The 40 Egyptian male and female artists who contributed to “I am Egyptian” highlighted through their works the danger of division threatening Egypt, especially as exemplified in the recent killing of Copts in Nag Hammadi. The exhibition was primarily concerned with battling attempts to obliterate Egypt’s identity by substituting the original mildness and tolerance of the Egyptian character with a mindset prone to violence in the name of Islam.
Red stains on a white gown
Watani talked to Maged al-Raheb, head of the APEH, who said that the exhibition was just the first of a series of activities planned for 2010 with the purpose of advocating citizenship rights, and reinstituting the Egyptian identity with its famed tolerance and acceptance of the ‘other’. The works in the exhibition, he said, were concerned with Egyptian heritage, nature, or events.
“In one of the paintings,” Raheb said, “Fifi Khattab depicts Egypt as a pretty woman in the foreground while other fully-veiled women in black fill the background. She wished to send a clear message that the progressive, non-veiled Egyptian would eventually prevail while other trends of revisionist thought would ultimately fade.

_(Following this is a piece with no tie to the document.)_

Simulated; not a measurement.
{"series": "dissociative adsorption, as the face changes (reaction: Al(CH₃)₃(g) → Al(CH₃)₂* + CH₃*; crystal: 4H-SiC; cover of the other sites: H; site: an atom of a step's edge and a top atom bonded to it)", "what_changes": "the face", "about": "These values are gathered from the members' own records, and the series may have further members that aren't given here. A pair of members is compared in the methods that have both. The methods disagree on it if two put it in opposite orders, each by more than any stated margin, and it's otherwise too close to tell if one is within that margin. Signs are counted likewise. A percentage is null where the mean size is within the margin. Agreement between methods doesn't show that they're right.", "quantities": [{"quantity": "the reaction energy, in eV", "methods_and_checks": ["Plane-wave PAW DFT on slabs in the DFT code, with no zero-point terms. A learned potential proposed the structures, r²SCAN+rVV10 converged them, and any other method is a single point on those. This sort of step missed our check against measurements. Against 5 measured activation energies of hydrides' and HCl's sticking on Si(001) and Ge(001), with zero-point terms added and the lowest of our mechanisms for each, r²SCAN+rVV10 was off by 0.35 eV on average (132% of their mean size), and too low in each. On the same structures the error was 0.32 eV (121%) in HSE06-D3(BJ), 0.25 eV (94%) in rev-vdW-DF2, 0.24 eV (88%) in RPBE. Of 4 differences over 0.3 eV between those cases, r²SCAN+rVV10 had the right sign in 4, and was off by 0.14 eV (30%) on average. An apparent activation energy of sticking is only a rough measure of the saddle's energy from the gas. RPBE has no dispersion term, so can put a state that dispersion binds, as it does a large adsorbed molecule, far too high. The methods' agreement is therefore also counted without it."], "members": [{"member": "(000-1) with bilayer steps, at an atom of a step's edge and a top atom bonded to it (bare Si and bare C)", "r²SCAN+rVV10": -3.28, "HSE06-D3(BJ)": -3.51, "rev-vdW-DF2": -3.08, "RPBE": -2.02, "ωB97M-V": -3.47}, {"member": "(0001) with bilayer steps, at an atom of a step's edge and a top atom bonded to it (bare C and bare Si)", "note": "Its own record lists a doubt.", "r²SCAN+rVV10": -3.49, "HSE06-D3(BJ)": -3.74, "rev-vdW-DF2": -3.27, "RPBE": -2.1, "ωB97M-V": -3.66}], "agreement": {"margin": 0.03, "all methods but RPBE": {"on_each_member's_sign": {"agree": 2, "disagree": 0}, "on_each_pair's_order": {"agree": 1, "disagree": 0}}, "all methods": {"on_each_member's_sign": {"agree": 2, "disagree": 0}, "on_each_pair's_order": {"agree": 1, "disagree": 0}}, "HSE06-D3(BJ) against r²SCAN+rVV10": {"on_each_member's_sign": {"agree": 2, "disagree": 0}, "on_each_pair's_order": {"agree": 1, "disagree": 0}, "mean_difference": -0.24, "mean_absolute_difference_as_percent_of_the_mean_size": 7.1, "mean_absolute_difference_in_changes_between_members_as_percent_of_their_mean_size": 9.5}, "rev-vdW-DF2 against r²SCAN+rVV10": {"on_each_member's_sign": {"agree": 2, "disagree": 0}, "on_each_pair's_order": {"agree": 1, "disagree": 0}, "mean_difference": 0.21, "mean_absolute_difference_as_percent_of_the_mean_size": 6.2, "mean_absolute_difference_in_changes_between_members_as_percent_of_their_mean_size": 9.5}, "ωB97M-V against r²SCAN+rVV10": {"on_each_member's_sign": {"agree": 2, "disagree": 0}, "on_each_pair's_order": {"agree": 1, "disagree": 0}, "mean_difference": -0.18, "mean_absolute_difference_as_percent_of_the_mean_size": 5.3, "mean_absolute_difference_in_changes_between_members_as_percent_of_their_mean_size": 9.5}, "RPBE against r²SCAN+rVV10": {"on_each_member's_sign": {"agree": 2, "disagree": 0}, "on_each_pair's_order": {"agree": 1, "disagree": 0}, "mean_difference": 1.32, "mean_absolute_difference_as_percent_of_the_mean_size": 39.1, "mean_absolute_difference_in_changes_between_members_as_percent_of_their_mean_size": 61.9}}}]}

“Inas Salem, a Muslim artist, was so moved by the Nag Hammadi incident that she withdrew her original contribution to the exhibition and contributed another which she had painted in a matter of 24 hours to express her sentiments. The new painting was dominated by red, the colour of blood, over a white backdrop. It is the blood that stains the white gown of Egypt.”
Mr Raheb said that most of the participant artists expressed a wish for the exhibition to travel to Nag Hammadi. “We accordingly wrote to the public culture palace of Qena asking them to host the exhibition, and to the Ministry of Transportation to allocate a carriage to carry the paintings,” he said
Banned in Islam
Watani asked Mr Raheb why was art in Egypt retreating inside the art galleries, away from the people “Unfortunately, the abolition of drawing and music lessons in schools is killing the spirit of creativity in children,” he sadly answered. “Four years ago,” he recalled, “one of the deans of the Faculty of Fine Arts, who was an Islamist, abolished sculpture from the arts school on the pretext that statues are ‘banned’ in Islam. Ever since, the volume of sculpture artwork has visibly shrunk. Sadly, this exhibition displays a single piece of sculpture.”

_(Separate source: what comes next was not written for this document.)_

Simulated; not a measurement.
{"formula": "K2NaNpCl6", "space_group": "P2_1/c", "property": "band gap", "method": {"name": "HSE06, without phonons or spin–orbit coupling", "program": "dft", "known_error": "We have no test on such magnets, and in our tests on four magnetic dioxides of actinides HSE06 missed the measured gap by 0.3 eV on average."}, "notes": ["Spin–orbit coupling, which is left out, splits a partly filled f shell, and may change this gap markedly.", "Coordinates of k are in the reciprocal axes of the conventional cell.", "The remaining notes are on the crystal's structure and ground state.", "A partly filled 5f shell has several states in r²SCAN, and a calculation can end in one that is up to 0.1 eV per atom above the lowest, with another gap and another ranking of the magnetic orders.", "The ground state's moments on neptunium are the spins alone, without the orbital moments that spin–orbit coupling brings. The real moments on neptunium, and their order, may be quite different, or they may vanish.", "r²SCAN puts the filled 5f levels of neptunium too high and the empty ones too low, so the real gap may be much wider than r²SCAN's, as it was by 1.5 to 2 eV in our tests of three dioxides.", "r²SCAN+rVV10 can choose the wrong magnetic order, or give one to a crystal that really has none."], "caution": "The crystal's structure or ground state is in some doubt; see the notes after the results.", "structure": {"cell": {"a": 7.125, "b": 7.708, "c": 12.473, "beta": 123.74}, "sites": [["K", "4e", 0.2198, 0.0807, 0.7497], ["Na", "2a", 0, 0, 0], ["Np", "2d", 0.5, 0, 0.5], ["Cl", "4e", 0.1311, 0.1925, 0.4417], ["Cl", "4e", 0.2606, 0.6975, 0.4447], ["Cl", "4e", 0.364, 0.0391, 0.2491]], "relaxed_in": "r²SCAN+rVV10", "starting_structure": "a calculated one from the Alexandria database"}, "values": {"band_gap_eV": 3.82, "gap_type": "direct", "valence_top_at": "zone-boundary point k = (0.5, 0, 0)", "conduction_bottom_at": "zone-boundary point k = (0.5, 0, 0)", "least_direct_gap_eV": 3.82, "band_gap_with_spin_orbit_eV": null}, "ground_state": {"method": "r²SCAN+rVV10", "program": "dft", "energy_above_hull_meV_per_atom": 41, "band_gap_eV": 1.9, "band_gap_with_spin_orbit_eV": 1.75, "magnetic_order": "ferromagnetic", "kind_of_order_is_decided_in_this_method": false}, "notes_on_the_results": {"notes": ["Both edges belong to the majority spin.", "The valence bands are as high at Γ, to within 0.01 eV.", "HSE06 with spin–orbit coupling isn't set up here for magnets. The change that the coupling makes in r²SCAN+rVV10 would leave a gap of 3.67 eV, but what it does to this partly filled shell there needn't hold in HSE06.", "The remaining notes are on the crystal's structure and ground state.", "The magnetic order is undecided, since the lowest states are too close to rank with confidence. The spins lie 7.1 Å or more apart and hardly couple, so they would be paramagnetic at all but the lowest temperatures."]}, "run_times": {"this_property": ["HSE06 single point with band energies, 2 runs (20 atoms, 18 k-points, bands at 8 k-points, spin-polarised): 5.3 to 10 min each on 32 vCPUs (Intel Xeon).", "PBEsol+U single point, 2 runs (20 atoms, 4 k-points, spin-polarised): 29 s to 5.6 min each on 4 vCPUs (Intel Xeon).", "PBEsol+U search for the lowest filling of the orbitals (20 atoms, 4 k-points, spin-polarised, light settings): 7.2 min on 4 vCPUs (Intel Xeon).", "Together these used 9.1 vCPU-hours."]}}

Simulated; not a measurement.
{"formula": "Sr2YCu2CoO7", "space_group": "Ima2", "property": "a calculation that gave no result", "of": {"calculation": "magnetocrystalline anisotropy", "settings": {"functional": "r2SCAN", "self-consistent": false}}, "method": {"name": "magnetocrystalline anisotropy, for the crystal as relaxed in r²SCAN+U (U = 2.3 eV on Co)", "program": "dft"}, "notes": ["The remaining notes are on the crystal's structure and ground state.", "r²SCAN binds monovalent Cu in oxides too weakly against divalent Cu and the metal, by about 0.1 eV for each Cu atom in our test against measurement. So it makes Cu₂O unstable against CuO and Cu, though the real one is stable.", "r²SCAN+U can choose the wrong magnetic order, or give one to a crystal that really has none."], "caution": "The crystal's structure or ground state is in some doubt; see the notes after the results.", "structure": {"cell": {"a": 22.829, "b": 5.439, "c": 5.384}, "sites": [["Sr", "8c", 0.1514, 0.0094, 0], ["Y", "4a", 0, 0, 0.0011], ["Cu", "8c", 0.0716, 0.5001, 0.0016], ["Co", "4b", 0.25, 0.5609, 0.9625], ["O", "4b", 0.25, 0.6146, 0.6078], ["O", "8c", 0.062, 0.2466, 0.2484], ["O", "8c", 0.0647, 0.7475, 0.2543], ["O", "8c", 0.1745, 0.0335, 0.516]], "relaxed_in": "r²SCAN+U (U = 2.3 eV on Co)", "starting_structure": "a calculated one from the Materials Project"}, "ground_state": {"method": "r²SCAN+U", "program": "dft", "energy_above_hull_meV_per_atom": 9, "magnetic_order": "antiferromagnetic"}, "notes_on_the_results": {"notes": ["The anisotropy is not settled, since the spins' response to spin–orbit coupling comes out unstable. An unstable response may be the method's fault, or the calculated collinear order may be no minimum.", "The remaining notes are on the crystal's structure and ground state.", "The crystal has moments on Cu, which has no U, and in our tests on such compounds the gap in r²SCAN+U was typically a third of HSE06's."]}, "run_times": {"this_calculation": ["r²SCAN single point with force-theorem magnetic anisotropy, stopped by an error, 3 runs (26 atoms, 64 k-points, spin-polarised): 2.4 to 5.2 min each on 16 vCPUs (AMD EPYC), summing to 11 min."]}}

The participating works in the exhibition involved various mediums: oil, graphic, brass, textures, mosaic, and ceramic.
Watani toured the exhibition, which comprised various arts inspired by the rural and urban Egypt; expressing the famed Egyptian kindness, unity, and peace especially as depicted in the dovecots which dot the Egyptian countryside.

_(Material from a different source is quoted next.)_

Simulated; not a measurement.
{"formula": "Ca3P2", "space_group": "Ia-3", "property": "refractive index and optical absorption", "method": {"name": "r²SCAN+rVV10 by independent particles, moved to HSE06's gap, without excitons, local fields, phonons or spin–orbit coupling", "program": "dft", "known_error": "In our tests on 54 crystals with direct gaps over 1.2 eV, it missed the refractive index measured below the gap by 3% on average, while Abbe numbers were about a quarter too high, and absorption near the edge was often only half the measured."}, "notes": ["The onsets share the error of HSE06's gap. In our tests on 150 semiconductors to which it gave 1 to 4 eV, HSE06 missed the measured gap by 0.3 eV on average, and was up to about 1 eV too narrow in ionic ones.", "The remaining notes are on the crystal's structure and ground state.", "The gap in r²SCAN+rVV10 is typically 20 to 30% too narrow, by our tests."], "caution": "Some of these results are doubtful; see the notes after them.", "structure": {"cell": {"a": 13.36}, "sites": [["Ca", "48e", 0.0977, 0.1384, 0.632], ["P", "8a", 0, 0, 0], ["P", "24d", 0.2846, 0, 0.25]], "relaxed_in": "r²SCAN+rVV10", "starting_structure": "a guess, made by putting other elements into another crystal's structure, and relaxing or resizing it with learned potentials"}, "values": {"refractive_index_at_long_wavelengths": 2.4, "electronic_permittivity": 5.75, "refractive_index_at_589_nm": 2.69, "abbe_number": null, "onset_of_direct_absorption_at_1_per_μm_eV": 2.69, "onset_above_band_gap_eV": 0.1, "onset_of_direct_absorption_at_10_per_μm_eV": 2.9, "direct_absorption_at_589_nm_per_μm": 0, "efficiency_of_an_ideal_solar_cell_0.5_μm_thick_by_direct_absorption_percent": 8.8}, "ground_state": {"method": "r²SCAN+rVV10", "program": "dft", "energy_above_hull_meV_per_atom": 29, "magnetic_order": "none"}, "notes_on_the_results": {"notes": ["Every transition is moved up by 0.41 eV, which makes the least direct gap 2.60 eV, as in HSE06. That is also its band gap, to within 0.02 eV.", "The transition across r²SCAN+rVV10's least direct gap, at Γ, is weak: its Kane energy 2|p|²/m is 0.10 eV, as a mean over polarisations. Several states lie at each end, and the Kane energy is summed over those at one end. The first transition at that point whose mean Kane energy is 1 eV or more lies 0.16 eV higher.", "Up to 10 eV, the mean ε₂, smoothed by 0.1 eV, has peaks of 9.5 at 3.7 eV, 8.8 at 4.4 eV and 7.4 at 6.2 eV.", "The index rises by 0.3485 from 656 to 486 nm, for an Abbe number of 4.9, which doesn't count, since the crystal absorbs at or near those wavelengths.", "Sunlight (AM1.5G) offers 5.1 mA/cm² above the band gap of 2.59 eV, of which a film 500 nm thick on a mirror, with no reflection at its front, absorbs 4.2. With only the radiative loss of a perfect absorber with that gap, a film's efficiency would be 8.8%.", "The remaining notes are on the crystal's structure and ground state.", "The crystal lies 29 meV per atom above another structure of this formula, one from OQMD in space group C2/m."]}, "run_times": {"this_property": ["HSE06 single point with band energies (40 atoms, 2×2×2 k-mesh, bands at 1 k-point): 22 s on 32 vCPUs (Intel Xeon).", "r²SCAN+rVV10 single point with independent-particle optics (40 atoms, 3×3×3 k-mesh, 488 bands, k·p interpolation between the k-points): 1.7 min on 16 vCPUs (Intel Xeon).", "r²SCAN+rVV10 single point with independent-particle optics (40 atoms, 3×3×3 k-mesh, 1 k-point for the optics, 194 empty bands): 25 s on 16 vCPUs (AMD EPYC).", "Together these used 46 vCPU-minutes."]}}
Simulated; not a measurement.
{"formula": "Sr3CaV4O12", "space_group": "P2/m", "property": "altermagnetism and spin splitting", "method": {"name": "r²SCAN+U (U = 1 eV on V)", "program": "dft", "known_error": "Its classing of a given order agreed with a second analysis for all 137 antiferromagnets in our tests, so it is as sure as the calculated order and structure."}, "notes": ["These values belong to the calculated collinear order, which may well not be the real one, and another order would have others.", "The remaining notes are on the crystal's structure and ground state.", "r²SCAN+U can choose the wrong magnetic order, or give one to a crystal that really has none.", "A U can give moments to a compound with one d electron that really has none, as it does the metal SrVO₃, and VO₂, whose ions really pair."], "values": {"is_altermagnet": false, "largest_spin_moment_within_a_sphere_μB": 0.75}, "structure": {"cell": {"a": 5.358, "b": 3.936, "c": 10.757, "beta": 90.27}, "sites": [["Sr", "1a", 0, 0, 0], ["Sr", "2m", 0.4981, 0, 0.7497], ["Ca", "1c", 0, 0, 0.5], ["V", "1e", 0.5, 0.5, 0], ["V", "1h", 0.5, 0.5, 0.5], ["V", "2n", -0.0022, 0.5, 0.7462], ["O", "1d", 0.5, 0, 0], ["O", "1g", 0.5, 0, 0.5], ["O", "2m", -0.0006, 0, 0.7431], ["O", "2n", 0.2544, 0.5, 0.8605], ["O", "2n", 0.2718, 0.5, 0.359], ["O", "2n", 0.2254, 0.5, 0.6041], ["O", "2n", 0.2437, 0.5, 0.1125]], "relaxed_in": "r²SCAN+U (U = 1 eV on V)", "starting_structure": "a calculated one from the Materials Project"}, "ground_state": {"method": "r²SCAN+U", "program": "dft", "energy_above_hull_meV_per_atom": 32, "magnetic_order": "antiferromagnetic"}, "notes_on_the_results": {"notes": ["In the calculated order, spins are parallel out to 3.82 Å, and opposed in all of the V1–V1 pairs at 3.94 Å and in all of the V2–V2 pairs at 3.94 Å. An element's sites are numbered as they come in the structure. The real crystal's pattern can be another.", "It isn't an altermagnet, since a translation takes one spin's atoms to the other's, which makes the two spins' bands the same at every k-point. None of the orders that were searched is one."]}}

The artist Magda Girguis, professor of artefacts at Helwan University, said that she participates with three different paintings on the same theme; the sun shining on all neighbouring, intertwined village houses, embracing all in warmth. One of her works, executed on natural leather and coloured with shoe polish, depicts a young girl with Pharaonic features carrying on her head the crown of the ancient Egyptian goddess Isis’ and holding mosques and churches surrounded by houses, wheat, and date palms. All these are symbols of life.